Douro unterraced

Published by Sally on May 6, 2011

While researching a feature on hot climate viticulture in the Douro, (which I’ll publish here later), I got fascinatingly sidetracked by the complexities of terracing systems in the valley.

There are effectively five different styles of terrace that have evolved over time, with differing issues.

Original stone terrace

Original stone terrace

Firstly, the original stone terraces, called socalcos, with high walls and a flat vineyard surface. Vines, often just one or two rows on each terrace, are planted along the contour. Arduous to create, and extremely expense to renovate, these remain the best system to minimise erosion in the valley, which is said to be the region’s biggest problem.    

Late 19th century terrace

Late 19th century terrace

Secondly, an end of the 19th century development of the original vertical wall, horizontal planting surface, was the lower wall with sloping vineyard surface. Vines are still planted along the contour.  Rui Cunha, of Secret Spot Wines explained “these are bigger terraces, with a shallow slope and small wall, which allowed more rows of vines. These terraces allowed the first mechanisation – with mules and horses to plough.”  With the higher density, said Tiago Alves de Sousa, of Quinta da Gaivosa “there is more competition for the soil, so vines need deeper roots. And the vines are not so vigorous, so they stay compact, and [therefore] use less water”, which is a seriously precious commodity in the Douro.  Alves de Sousa added “on the other terrace types, you need to be more interventionist to manage the canopy.”  

Two-row patamares

Two-row patamares

Thirdly, in the 1980s, the two-row patamares was developed.  More economical earth banks were built instead of vertical stone walls.  This allowed the mechanisation of many vineyard operations. Vines are planted along the contour. These are generally regarded as the worst type of system and have not been constructed for around 20 years. The unsupported earth banks are liable to suffer erosion.  Earth patamares also tend to be quite long, so the same grape varieties are planted with different expositions along the length of the patamares, which results in differing ripening times.  With these, said Cunha “the earth slope [created] a higher wall than the original terraces. And the two rows gave irregular maturity. You had the hot sun on the outside row and higher humidity on the inside row.”

One-row patamares

One-row patamares

Fourthly, the narrow, single-row patamares is the modern expression of the two-row patamares. With only one row of vines, there is enough room between the vine row, planted along the contour, and the base of the earth bank for small machinery to pass. However the erosion issue is not addressed with this system. Above around a 35% slope, this is the modern model for Douro vineyards. The vines “are planted away from the outer edge to protect from the sun.  But the density is very low” said Cunha.

Vertical planting

Vertical planting

Fifthly, the ‘up and down’ or vertical system, is where vines are planted up and down the slope, rather than along the contour.  This system is limited to slopes of less than around 35%. It is more efficient because there are no earth embankments taking up valuable slope surface, so vine density is higher than patamares.  Erosion remains a risk on higher gradients, as does the ability to successfully operate tractors. Alves de Sousa said this system is “better than the terraces with earth banks because you don’t lose so much ground.  There is greater density but some erosion.”

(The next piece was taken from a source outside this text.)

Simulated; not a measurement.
{"material": "amorphous SiO₂/largely crystalline HfO₂ with an oxide layer of 50% Bi and 50% La", "family": "dipole layers between amorphous silica and largely crystalline hafnia", "design": {"dopant": "La", "codopant": "Bi", "share": 50}, "added_cations_1e14_per_cm2": {"Bi": 3.63, "La": 3.63}, "method": "Learned potentials made this structure. NEP89 quenched the two films, and PET-MAD relaxed them, and then, with every mass set to 25 u, melted the middle of the stack at 5000 K, held it at 3200 K for 4.5 ps, cooled it to 1400 K in 9 ps and then to 100 K, and relaxed it. r²SCAN at 500 eV (PAW, Γ point, dipole correction) then relaxed it for up to 12 steps, towards 0.12 eV/Å. Atoms tagged 0 stayed where the potentials put them, and those tagged 2 moved as one body. The undoped stacks' and crystalline oxides' values were calculated beforehand in the DFT code, with the same PAW files. A threshold shift is the vacuum step of a blank, which is the same stack with a layer of HfO₂, less this stack's.", "check_against_measurements": "This method missed its check: for six elements, differences between mean shifts were 0.32 V off, where 0.25 was allowed and predicting no change gives 0.44. That supports a large change's direction, and not its size. The other quantities are unchecked. No measured shift was compared for Bi.", "limits": "There is no silicon channel, gate metal or fixed charge, and the layer was put at the interface by hand. The potentials have no explicit long-range electrostatics. PET-MAD's energies favour large dipoles more than r²SCAN's do, so it probably exaggerates differences between layers. The slab's free faces can set its gap. The melt's height is fixed by an assumed volume for each oxide, which the added thickness mostly repeats.", "note": "This is one small glass. Its step scatters from glass to glass by 0.6 to 1.2 V, depending on the layer, so only the mean of many is a prediction. A state's shares are as the DFT code divides it among the atoms, and another division would give other shares.", "zero_of_the_shifts": "The blank only adds HfO₂ to HfO₂, which should shift nothing, yet its vacuum step lies 0.26 ± 0.05 V from that of the stack with no layer, for an unknown cause. So the zero of these shifts is unsure by about that much, and those from the blank were mostly more negative than the measured ones.", "threshold_shift_of_all_cells_V": {"mean": -0.727, "standard_error": 0.077, "cells": 128, "mean_from_the_stack_with_no_layer": -0.463}, "r2SCAN": {"vacuum_step_hafnia_less_silica_eV": -1.998, "slab_gap_eV": 3.843, "highest_filled_state_shares": {"Si": 0.04, "O": 0.84, "Hf": 0.0, "Bi": 0.11, "La": 0.0}, "lowest_empty_state_shares": {"Si": 0.01, "O": 0.42, "Hf": 0.1, "Bi": 0.43, "La": 0.04}, "threshold_shift_V": 0.472, "largest_force_left_eV_per_angstrom": 0.071, "dopants": {"Bi": {"effective_coordination_number": 3.68, "oxygen_bond_angstrom": 2.195, "share_of_its_oxygens_on_Si": 0.69, "share_of_its_oxygens_on_Hf": 0.15}, "La": {"effective_coordination_number": 4.48, "oxygen_bond_angstrom": 2.39, "share_of_its_oxygens_on_Si": 0.61, "share_of_its_oxygens_on_Hf": 0.33}}, "Si_O_Si_bridges": 39, "oxygens_on_one_Si": 18, "O_O_bonds": 0}, "structure_from_the_learned_potentials": {"cell_angstrom": [10.5, 10.5, 30.0], "elements": "Si Si O O Si O Si O Si Si O O O O O O Si O O Si O O Si O O O O O Si O O O O Si O O Si Si O O Si O Si Si O O Si Si O O O O O O Si O O O O O O O Si O O Si O Si Si O O Si O O O Hf Hf O Hf Hf O Hf Hf O O O O O O Hf O O O O O O O O O Hf Hf O O O Hf Hf O O O Hf O O O O Hf O Hf O O Hf Hf O Hf Hf Hf Hf O O O O O Hf O Hf O O O O O Hf O O O Hf Bi La O O Bi Bi La O O O O La O Bi O O O O O La", "tags": "10101111000111100010000110110000000110011110001110101001110001100001000111221222111212212211122122212112111212222121112212112121112222112121112211111111111111111111", "positions_angstrom": [[10.467, 5.031, 11.095], [3.743, 7.962, 6.483], [7.588, 8.992, 12.968], [6.683, 7.696, 8.378], [8.888, 8.091, 12.723], [1.256, 7.897, 9.787], [2.625, 4.006, 17.106], [2.71, 5.62, 9.53], [7.82, 4.75, 7.536], [2.595, 2.684, 7.813], [5.491, 1.182, 6.65], [2.726, 2.072, 12.659], [6.857, 4.497, 12.072], [7.26, 2.037, 16.952], [6.148, 9.839, 10.583], [7.615, 5.301, 9.055], [2.109, 6.927, 8.793], [10.08, 1.79, 8.649], [6.186, 6.866, 10.77], [6.416, 6.373, 9.263], [4.412, 10.348, 8.612], [3.906, 3.559, 8.132], [4.159, 0.345, 7.075], [9.488, 0.724, 16.242], [1.962, 6.821, 14.583], [9.396, 4.462, 7.373], [5.248, 2.546, 12.726], [4.24, 1.218, 10.735], [6.806, 7.455, 6.767], [1.114, 6.364, 7.661], [6.284, 1.548, 9.146], [2.072, 2.208, 9.249], [2.573, 7.153, 5.631], [4.028, 4.717, 9.253], [5.128, 5.672, 8.6], [0.304, 3.916, 9.991], [10.108, 7.757, 9.861], [6.64, 1.864, 7.581], [7.368, 5.939, 6.511], [4.635, 4.939, 13.395], [1.118, 1.673, 12.77], [9.419, 4.315, 12.123], [8.112, 0.627, 17.057], [9.496, 8.738, 6.839], [3.752, 9.564, 6.183], [1.523, 3.654, 7.139], [4.197, 1.34, 12.338], [0.564, 2.355, 9.807], [4.504, 4.209, 10.748], [0.493, 5.216, 5.443], [8.413, 6.538, 12.92], [6.892, 3.44, 7.304], [0.711, 2.684, 13.991], [9.544, 8.254, 8.4], [1.056, 6.641, 6.069], [9.823, 6.21, 10.186], [9.594, 8.471, 11.252], [0.449, 1.681, 11.286], [3.296, 7.754, 8.048], [2.926, 1.389, 6.922], [8.011, 1.134, 7.183], [0.912, 0.205, 13.399], [5.309, 4.094, 12.164], [10.473, 7.84, 5.886], [5.292, 7.533, 6.151], [9.605, 1.288, 7.155], [10.063, 10.273, 6.773], [5.305, 0.448, 9.809], [0.107, 3.94, 6.435], [7.954, 8.522, 6.296], [10.096, 2.412, 6.047], [8.161, 4.93, 12.916], [0.412, 9.276, 20.844], [8.331, 0.668, 18.724], [1.831, 4.003, 22.74], [8.55, 0.502, 24.122], [6.945, 2.3, 19.193], [4.549, 7.507, 22.546], [3.304, 0.504, 24.131], [5.964, 2.253, 23.021], [2.852, 7.544, 18.881], [1.691, 9.288, 19.193], [1.699, 2.186, 19.239], [9.801, 4.006, 22.535], [0.43, 2.218, 20.878], [9.8, 0.505, 22.539], [4.6, 2.257, 24.498], [5.682, 9.21, 20.838], [4.549, 0.507, 22.543], [0.717, 5.754, 23.021], [2.553, 9.375, 14.862], [0.432, 0.542, 18.908], [8.393, 2.269, 20.65], [9.798, 7.505, 22.536], [1.83, 7.506, 22.741], [5.775, 0.509, 18.976], [9.848, 2.256, 24.495], [7.408, 9.255, 24.545], [7.407, 5.75, 24.55], [6.893, 9.194, 19.072], [5.964, 9.254, 23.023], [3.657, 3.961, 15.896], [3.161, 2.259, 20.651], [2.157, 2.254, 24.557], [9.449, 7.482, 20.418], [9.577, 0.526, 20.433], [2.908, 0.495, 18.801], [2.158, 9.254, 24.556], [8.376, 9.284, 20.486], [3.302, 7.504, 24.133], [7.079, 0.504, 22.73], [4.55, 4.011, 22.546], [1.829, 0.504, 22.743], [3.172, 9.268, 20.65], [0.717, 2.254, 23.025], [5.683, 2.267, 20.879], [6.894, 5.739, 18.926], [5.665, 5.758, 20.788], [9.849, 9.25, 24.496], [8.553, 7.5, 24.122], [9.521, 4.033, 20.43], [7.406, 2.251, 24.544], [4.315, 0.486, 20.405], [4.302, 7.498, 20.408], [0.716, 9.253, 23.024], [1.612, 5.86, 19.21], [7.08, 4.004, 22.731], [0.372, 5.792, 20.895], [5.721, 3.95, 18.942], [3.131, 5.681, 20.549], [7.076, 7.502, 22.738], [3.302, 4.004, 24.132], [9.848, 5.751, 24.492], [8.552, 4.001, 24.12], [1.304, 8.986, 17.084], [5.649, 7.528, 18.858], [4.599, 5.755, 24.507], [7.462, 9.629, 17.011], [2.156, 5.754, 24.552], [4.357, 3.993, 20.44], [8.275, 3.956, 18.713], [8.35, 5.748, 20.494], [4.601, 9.256, 24.502], [5.962, 5.752, 23.029], [1.581, 8.578, 13.145], [2.302, 4.63, 13.736], [4.432, 10.438, 13.031], [3.095, 3.813, 18.674], [5.97, 4.034, 15.48], [5.691, 8.564, 12.124], [1.241, 0.65, 15.743], [6.713, 5.389, 16.884], [1.206, 5.52, 12.001], [0.305, 7.47, 18.929], [10.039, 8.348, 13.892], [9.386, 3.855, 16.53], [8.169, 7.497, 18.65], [2.917, 7.765, 16.196], [1.938, 5.481, 17.167], [0.472, 4.02, 19.017], [9.739, 5.899, 16.409], [8.005, 4.338, 14.438], [1.569, 2.728, 17.02], [9.513, 7.966, 16.587]]}, "structure_after_r2SCAN": {"cell_angstrom": [10.5, 10.5, 30.0], "elements": "Si Si O O Si O Si O Si Si O O O O O O Si O O Si O O Si O O O O O Si O O O O Si O O Si Si O O Si O Si Si O O Si Si O O O O O O Si O O O O O O O Si O O Si O Si Si O O Si O O O Hf Hf O Hf Hf O Hf Hf O O O O O O Hf O O O O O O O O O Hf Hf O O O Hf Hf O O O Hf O O O O Hf O Hf O O Hf Hf O Hf Hf Hf Hf O O O O O Hf O Hf O O O O O Hf O O O Hf Bi La O O Bi Bi La O O O O La O Bi O O O O O La", "tags": "10101111000111100010000110110000000110011110001110101001110001100001000111221222111212212211122122212112111212222121112212112121112222112121112211111111111111111111", "positions_angstrom": [[10.41, 5.032, 11.026], [3.743, 7.962, 6.483], [7.561, 8.933, 12.96], [6.683, 7.696, 8.378], [8.813, 7.988, 12.658], [1.241, 7.879, 9.796], [2.308, 3.613, 16.767], [2.719, 5.634, 9.539], [7.82, 4.75, 7.536], [2.595, 2.684, 7.813], [5.491, 1.182, 6.65], [2.657, 1.934, 12.627], [6.814, 4.4, 11.84], [6.923, 1.679, 16.576], [6.144, 9.829, 10.59], [7.615, 5.301, 9.055], [2.109, 6.927, 8.793], [10.08, 1.79, 8.649], [6.164, 6.853, 10.769], [6.416, 6.373, 9.263], [4.412, 10.348, 8.612], [3.906, 3.559, 8.132], [4.159, 0.345, 7.075], [9.146, 0.357, 15.896], [1.953, 6.621, 14.364], [9.396, 4.462, 7.373], [5.189, 2.499, 12.699], [4.218, 1.184, 10.717], [6.806, 7.455, 6.767], [1.114, 6.364, 7.661], [6.284, 1.548, 9.146], [2.072, 2.208, 9.249], [2.573, 7.153, 5.631], [4.028, 4.717, 9.253], [5.128, 5.672, 8.6], [0.356, 3.912, 9.981], [10.092, 7.724, 9.828], [6.64, 1.864, 7.581], [7.368, 5.939, 6.511], [4.685, 4.863, 13.379], [1.04, 1.53, 12.694], [9.371, 4.28, 12.029], [7.745, 0.258, 16.664], [9.496, 8.738, 6.839], [3.752, 9.564, 6.183], [1.523, 3.654, 7.139], [4.158, 1.269, 12.318], [0.566, 2.346, 9.786], [4.393, 4.166, 10.754], [0.493, 5.216, 5.443], [8.277, 6.449, 12.868], [6.892, 3.44, 7.304], [0.564, 2.552, 13.868], [9.544, 8.254, 8.4], [1.056, 6.641, 6.069], [9.776, 6.178, 10.087], [9.544, 8.4, 11.222], [0.398, 1.614, 11.214], [3.296, 7.754, 8.048], [2.926, 1.389, 6.922], [8.011, 1.134, 7.183], [0.84, 0.026, 13.221], [5.287, 4.025, 12.093], [10.473, 7.84, 5.886], [5.292, 7.533, 6.151], [9.605, 1.288, 7.155], [10.063, 10.273, 6.773], [5.311, 0.438, 9.804], [0.107, 3.94, 6.435], [7.954, 8.522, 6.296], [10.096, 2.412, 6.047], [8.06, 4.832, 12.775], [-0.03, 8.931, 20.472], [7.928, 0.286, 18.342], [1.37, 3.663, 22.347], [8.089, 0.162, 23.729], [6.55, 1.97, 18.758], [4.088, 7.168, 22.153], [2.843, 0.164, 23.738], [5.504, 1.914, 22.628], [2.441, 7.208, 18.524], [1.276, 8.948, 18.85], [1.299, 1.844, 18.903], [9.34, 3.666, 22.142], [-0.012, 1.882, 20.497], [9.339, 0.165, 22.146], [4.139, 1.917, 24.105], [5.248, 8.886, 20.453], [4.088, 0.168, 22.15], [0.256, 5.414, 22.628], [2.506, 9.173, 14.666], [0.032, 0.194, 18.538], [7.963, 1.932, 20.235], [9.337, 7.165, 22.143], [1.369, 7.166, 22.348], [5.364, 0.173, 18.574], [9.387, 1.917, 24.102], [6.947, 8.915, 24.152], [6.946, 5.41, 24.157], [6.488, 8.868, 18.683], [5.503, 8.914, 22.63], [3.365, 3.53, 15.583], [2.736, 1.905, 20.317], [1.696, 1.914, 24.164], [9.017, 7.145, 20.036], [9.145, 0.184, 20.041], [2.506, 0.155, 18.414], [1.697, 8.915, 24.163], [7.941, 8.953, 20.126], [2.841, 7.164, 23.74], [6.618, 0.164, 22.337], [4.089, 3.672, 22.153], [1.368, 0.164, 22.35], [2.744, 8.936, 20.283], [0.256, 1.914, 22.632], [5.263, 1.927, 20.468], [6.481, 5.429, 18.532], [5.226, 5.42, 20.408], [9.388, 8.91, 24.103], [8.092, 7.16, 23.729], [9.092, 3.699, 20.02], [6.945, 1.912, 24.151], [3.908, 0.152, 20.005], [3.882, 7.155, 20.026], [0.255, 8.913, 22.631], [1.19, 5.53, 18.808], [6.619, 3.664, 22.338], [-0.057, 5.454, 20.498], [5.336, 3.625, 18.534], [2.702, 5.32, 20.136], [6.615, 7.162, 22.345], [2.841, 3.664, 23.739], [9.387, 5.411, 24.1], [8.092, 3.661, 23.727], [1.011, 8.617, 16.746], [5.224, 7.215, 18.488], [4.138, 5.415, 24.114], [7.07, 9.272, 16.618], [1.695, 5.415, 24.159], [3.961, 3.646, 20.042], [7.884, 3.634, 18.29], [7.924, 5.405, 20.118], [4.14, 8.917, 24.109], [5.501, 5.412, 22.636], [1.501, 8.337, 12.956], [2.212, 4.457, 13.52], [4.477, 10.393, 13.011], [2.747, 3.391, 18.326], [5.698, 3.786, 15.202], [5.656, 8.55, 12.119], [0.956, 0.255, 15.566], [6.234, 5.297, 16.53], [1.089, 5.623, 11.948], [-0.106, 7.15, 18.555], [9.998, 8.151, 13.81], [9.218, 3.431, 16.148], [7.759, 7.176, 18.303], [2.815, 7.572, 15.992], [1.641, 5.09, 16.805], [0.08, 3.673, 18.636], [9.458, 5.515, 16.144], [7.808, 4.139, 14.23], [1.208, 2.369, 16.706], [9.165, 7.584, 16.246]]}, "run_times": ["melt and quench of 2 cells with the learned potential PET-MAD, 64 runs (164 atoms): 2,328 to 7,603 s each on 4 vCPUs (AMD EPYC, Intel Xeon).", "r²SCAN relaxation, 128 runs (164 atoms): 131 to 1,027 s each on 16 vCPUs (AMD EPYC, Intel Xeon).", "HSE06 single point, 4 runs (164 atoms): 417 to 1,067 s each on 16 vCPUs (AMD EPYC, Intel Xeon)."]}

Apart from the erosion issue, which is most successfully dealt with using the original system, vine density and exposition are other issues.  Although, said António Magalhães, viticulturist for the Fladgate Partnership “the question of the system is a question of economics [and slope]. We plant all the systems.”  They need different management strategies to deal with manifold differences in altitude and exposition in a mountain environment, as well as the ripening requirements of different grape varieties. José Manso, the viticulturist for Sogevinus said simply “What I do at the top I don’t do at the bottom. I do on one side, but not the other; I do in one month, but not the next.”

My research visit to the Douro was sponsored by the ‘Discover the Origin’ campaign.